Walking by the Spirit isn’t about hype or emotionalism. It’s about a life that steadily produces what Paul calls the fruit of the Spirit: love, joy, peace, patience, kindness, goodness, faithfulness, gentleness, and self-control (Galatians 5:22–23). Those aren’t just “values.” They’re the result of alignment.
The Two False Cadences That Wear Us Out
The sermon named two false rhythms that look spiritual on the outside but drain us from the inside:
1) Legalism
Legalism can look like devotion, but it’s actually a performance mindset—trying to earn what Jesus already gave. It “looks like Christianity,” but it’s often fueled by pride and approval-seeking rather than love and surrender.

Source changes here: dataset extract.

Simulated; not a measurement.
{"property": "core-level binding energies and their shifts (XPS)", "surface": "bare Al(111)", "species": "What this step leaves on the surface.", "step": "Dissociative adsorption, on bare Al(111): HfCl₄ dissociates at its bond to Cl", "equation": "HfCl₄ → HfCl₃* + Cl*", "notation": "A star marks what is bound to the surface.", "molecules": ["HfCl₄, hafnium tetrachloride"], "structure_from": "r²SCAN+rVV10 in our DFT code relaxed it, after a search with a learned potential. In that functional the step's energy is -0.56 eV, where a negative one is downhill. That doesn't show that the step occurs, and the product may have lower forms.", "series": ["Core levels after a step on several surfaces: HfCl₄ dissociates at its bond to Cl, changing the surface", "Core levels after a step on bare Al(111): MCl₄ dissociates at its bond to Cl, changing the central atom M", "Core levels after a step on bare Al(111): HfL₄ dissociates at its bond to L, changing the ligand L"], "slab": "The slab was cut from the bulk crystal, with 4 atomic layers. The lowest 2 are held at the bulk's places. Here its cell has 64 Al, Hf and 4 Cl in all, on 1.10 nm², which makes 0.91 of the added species per nm².", "definition": "A binding energy is the energy that takes one electron out of that atom's core shell, with the other electrons relaxed and the nuclei held, as in the main line of an X-ray photoelectron spectrum (XPS). It counts from the Fermi level. For a shift from a gas, the clean face's work function is added. A shift is this line less the other, so that a positive one is a higher binding energy. Its initial-state part is the change in the depth of the shell's Kohn–Sham level without a hole, and its final-state part is the rest, which is negative where the hole is better screened. Satellites, multiplets and vibrations are left out.", "method": "Plane-wave PAW DFT in VASP 6.6.1, in r²SCAN, RPBE and PBEsol, all on that one structure, with a cutoff of 450 eV, real-space projectors, Gaussian smearing of 0.15 eV, a Γ-centred 3×3 mesh, and the Coulomb kernel cut off across the vacuum. The PAW files are Al_GW, Hf_sv_GW and Cl_GW. Each energy is the difference of two self-consistent total energies, with and without the hole (ΔSCF). The hole is spherical and has no spin, and the rest of the core is frozen. The runs have no spin. The electron goes to the Fermi level. Our own classical correction, for a charge and its mirror image with the calculated dipole, takes out the repulsion of the hole's periodic images. Charges are Bader's, from critic2, and count the hole's own. They're only a rough guide to a shift, since a hole makes its atom's basin swell, and the border between two atoms of one element moves easily. So a species' gain of Bader electrons overstates what the hole draws from the slab, most of all where its atom is bonded to the surface. A bond here is a distance within about 0.4 Å of the sum of two covalent radii.", "scale": "The calculation gives only differences, so each functional is made to match one measured line of each element, which no shift depends on: Hf 4f7/2 at 14.2 eV from the Fermi level in hafnium (as given by the X-Ray Data Booklet); Cl 2p3/2 at 207.39 eV in HCl gas (as given by Beach, 1985); Al 2p3/2 at 72.7 eV from the Fermi level in aluminium (as given by Preobrajenski et al., 2021).", "known_errors": "Our lab check was on faces of metals, clean and with atoms or small molecules. r²SCAN missed 19 measured shifts of the substrate's own top atoms by 0.07 eV on average, or 20% of their mean size (RPBE by 0.06 eV and PBEsol by 0.06 eV), and by 0.1 at most, and had the right sign in 15 of the 15 of 0.2 eV or more. It missed 34 binding energies by 0.20 eV on average, or 0.05% (RPBE by 0.26 eV and PBEsol by 0.27 eV), and by 0.7 at most. In a change of those from one species or surface to another it missed by 0.29 eV, or 23% of the changes' mean size. That met our own marks. It had no case like this one, with such a species on this sort of substrate, so these values' errors may be larger. A transition metal's own line in a compound is less sure: r²SCAN missed 6 measured shifts of Ti, Cr, Fe and Co between gases by 0.45 eV on average, or 18% (HSE06 by 0.30 eV). The scale of Hf is set in a metallic crystal, and carries over to other materials less well. On such scales r²SCAN's binding energies of gases were off from measurements by -0.1 to +0.1 eV for Sn, -1.2 to -0.3 eV for Ti, -1.1 to -0.3 eV for Cr, +0.3 to +0.4 eV for Fe and +0.2 to +0.9 eV for Co (at most 0.3%), and no other element was tested. A distance between such a line and another element's has that error too, and shifts between like compounds should be surer. In the tests by which we chose the PAW files, r²SCAN's shifts between molecules differed on average from those of all-electron PySCF, whose whole core relaxes, by 0.01 eV for Hf (0%; 3 molecules; 0.24 eV in the final-state part alone), 0.05 eV for Cl (2%; 7 molecules; 0.02 eV in the final-state part alone) and 0.11 eV for Al (5%; 6 molecules; 0.07 eV in the final-state part alone). In tests on Al, Cu or Ru, a line moved by 0.02 eV on average and 0.07 at most with the holes twice as far apart, at the same coverage (6 holes, in PBEsol); by 0.01 eV on average and 0.02 at most with a finer k-mesh (6 holes, in PBEsol); by 0.04 eV on average and 0.14 at most with a cutoff of 600 eV and exact projectors (6 holes, in r²SCAN). At the top of a tall species the holes' distance moved one by 0.11 eV. No thicker slab of a metal was tested. No shift of a surface species from a free molecule was checked against measurements, and such a one also has the error of the face's vacuum level. The lines are for this coverage, and include the field of the species in the other cells. In three PBEsol tests outside metals, a quarter of the coverage moved a line by 0.14 to 0.37 eV, or 14 to 27% of the species' change to the vacuum level. A line also depends on its structure: bonds 0.02 Å shorter moved one molecule's Hf 4f by 0.22 eV.", "substrate": {"about": "Its own lines are of a hole in a supercell of 64 atoms of the bulk crystal, at the slab's calculated lattice. The scales' crystals have lattices of their own, so even a pure metal's line can differ a little from the one that sets its scale.", "binding_energy_eV": {"Al 2p3/2": {"r²SCAN": 72.65, "RPBE": 72.64, "PBEsol": 72.64}}, "clean_face's_work_function_eV": {"r²SCAN": 4.07, "RPBE": 3.97, "PBEsol": 4.1}, "work_function_with_the_species_in_r²SCAN_eV": 5.11}, "lines": [{"line": "Hf 4f7/2", "atom": "Hf1", "which_is": "Hf in Cl3Hf, bonded to 3 Cl, and to 3 Al of the surface", "atoms_like_it_with_itself": 1, "bond_lengths_ang": {"Cl": [2.33, 2.33, 2.34], "surface Al": [2.97, 2.98, 3.02]}, "height_over_the_clean_face's_outermost_heavy_atom_ang": 2.5, "binding_energy_eV": {"r²SCAN": 15.87, "RPBE": 15.76, "PBEsol": 15.69}, "shifts": [{"from": "free HfCl4's Hf bonded to 4 Cl", "eV": {"r²SCAN": -4.33, "RPBE": -4.19, "PBEsol": -4.1}, "initial-state_part_in_r²SCAN_eV": -1.27, "final-state_part_in_r²SCAN_eV": -3.06}], "in_r²SCAN": {"bader_charge_without_and_with_the_hole_e": [1.88, 1.29], "species'_gain_of_bader_electrons_with_the_hole": 1.38, "correction_for_the_hole's_images_already_included_eV": 0.0}}, {"line": "Cl 2p3/2", "atom": "Cl2", "which_is": "Cl, bonded to Al of the surface", "atoms_like_it_with_itself": 1, "bond_lengths_ang": {"surface Al": [2.18]}, "height_over_the_clean_face's_outermost_heavy_atom_ang": 2.5, "binding_energy_eV": {"r²SCAN": 197.99, "RPBE": 198.03, "PBEsol": 198.09}, "shifts": [{"from": "free HfCl4's Cl bonded to Hf", "eV": {"r²SCAN": -4.07, "RPBE": -4.03, "PBEsol": -3.95}, "initial-state_part_in_r²SCAN_eV": -1.73, "final-state_part_in_r²SCAN_eV": -2.34}], "in_r²SCAN": {"bader_charge_without_and_with_the_hole_e": [-0.81, -0.09], "species'_gain_of_bader_electrons_with_the_hole": 0.39, "correction_for_the_hole's_images_already_included_eV": -0.02}}, {"line": "Cl 2p3/2", "atom": "Cl3", "which_is": "Cl in Cl3Hf, bonded to Hf", "atoms_like_it_with_itself": 3, "bond_lengths_ang": {"Hf": [2.33]}, "height_over_the_clean_face's_outermost_heavy_atom_ang": 3.3, "binding_energy_eV": {"r²SCAN": 198.76, "RPBE": 198.81, "PBEsol": 198.85}, "shifts": [{"from": "free HfCl4's Cl bonded to Hf", "eV": {"r²SCAN": -3.3, "RPBE": -3.25, "PBEsol": -3.19}, "initial-state_part_in_r²SCAN_eV": -1.08, "final-state_part_in_r²SCAN_eV": -2.22}], "in_r²SCAN": {"bader_charge_without_and_with_the_hole_e": [-0.62, 0.02], "species'_gain_of_bader_electrons_with_the_hole": 0.69, "range_of_the_like_atoms'_initial-state_shifts_from_this_one_eV": [-0.02, 0.03], "correction_for_the_hole's_images_already_included_eV": -0.06}}, {"line": "Al 2p3/2", "atom": "Al4", "which_is": "surface Al bonded to 9 Al, and to Hf of the species", "atoms_like_it_with_itself": 3, "bond_lengths_ang": {"Al": "2.79 to 2.85", "species Hf": [3.02]}, "height_over_the_clean_face's_outermost_heavy_atom_ang": 0.0, "binding_energy_eV": {"r²SCAN": 72.43, "RPBE": 72.48, "PBEsol": 72.51}, "shifts": [{"from": "the substrate's own line", "eV": {"r²SCAN": -0.22, "RPBE": -0.16, "PBEsol": -0.13}, "initial-state_part_in_r²SCAN_eV": -0.22, "final-state_part_in_r²SCAN_eV": 0.0}], "in_r²SCAN": {"bader_charge_without_and_with_the_hole_e": [-0.09, -1.48], "correction_for_the_hole's_images_already_included_eV": 0.0}}, {"line": "Al 2p3/2", "atom": "Al5", "which_is": "surface Al bonded to 6 Al, and to Cl of the species", "atoms_like_it_with_itself": 1, "bond_lengths_ang": {"Al": [2.85, 2.85, 2.85, 2.86, 2.86, 2.86], "species Cl": [2.18]}, "height_over_the_clean_face's_outermost_heavy_atom_ang": 0.3, "binding_energy_eV": {"r²SCAN": 73.02, "RPBE": 73.04, "PBEsol": 73.04}, "shifts": [{"from": "the substrate's own line", "eV": {"r²SCAN": 0.37, "RPBE": 0.4, "PBEsol": 0.39}, "initial-state_part_in_r²SCAN_eV": 0.26, "final-state_part_in_r²SCAN_eV": 0.11}], "in_r²SCAN": {"bader_charge_without_and_with_the_hole_e": [0.84, -0.38], "correction_for_the_hole's_images_already_included_eV": 0.0}}], "agreement_of_the_functionals": {"shifts_whose_sign_they_agree_on": 5, "shifts_whose_sign_they_disagree_on": 0, "their_mean_span": "0.12 eV, or 5% of the shifts' mean size"}, "clean_face's_top_atoms'_binding_energies_in_r²SCAN_eV": ["Al bonded to 9 Al, 0.0 Å deep: 72.58", "Al bonded to 12 Al, 2.3 Å deep: 72.63"], "structure": {"about": "In Å, with z along the outward normal. The atoms with lines are numbered, and the rest of the species and the slab's nearest atoms follow.", "cell_ang": [[11.281, 0.0, 0.0], [-5.641, 9.77, 0.0], [0.0, 0.0, 21.0]], "atoms": ["Hf1 0.00 0.00 0.00", "Cl2 4.17 -5.56 0.05", "Cl3 1.42 1.63 0.88", "Al4 5.61 -8.08 -2.50", "Al5 4.20 -5.64 -2.13", "Cl 0.76 -2.04 0.85", "Cl -2.12 0.31 0.92", "Al 4.20 -7.24 -4.76", "Al 5.61 -9.71 -4.78", "Al 7.03 -7.27 -4.79", "Al 7.03 -5.64 -2.50", "Al 1.41 -0.75 -2.50", "Al 4.19 -10.54 -2.49", "Al 2.80 -3.19 -2.52", "Al 8.46 -8.07 -2.47", "Al 2.76 -8.07 -2.50", "Al 5.61 -3.18 -2.52", "Al 1.37 -5.64 -2.50", "Al 2.82 -4.84 -4.76", "Al 5.59 -4.84 -4.77"]}, "run_times": ["the ground state of a slab in VASP, in PBEsol and then RPBE and then r²SCAN (69 atoms): 920 s on 16 vCPUs (AMD EPYC).", "a core hole of a slab in VASP, in PBEsol and then RPBE and then r²SCAN, 5 runs (69 atoms): 418 to 949 s each on 16 vCPUs (AMD EPYC, Intel Xeon)."]}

2) Living by the flesh (self-reliance)
Even if we don’t call it legalism, we can slip into “I’ll fix myself” faith. It’s exhausting. And it quietly trains our hearts to believe God helps those who help themselves—rather than God strengthens those who depend on Him.
Paul’s invitation is freedom: walk by the Spirit.
Cadence 1: Fix Your Mind on Christ
One of the most practical truths from the message was this: Paul doesn’t start with behavior—he starts with attention.
When your mind is fixed on Christ, your life starts to align with the Spirit. That’s why Scripture repeatedly calls us to “set our minds” and “set our hearts” on Jesus.
Colossians 3 says:
“Set your hearts on things above… set your minds on things above, not on earthly things.” (Colossians 3:1–2)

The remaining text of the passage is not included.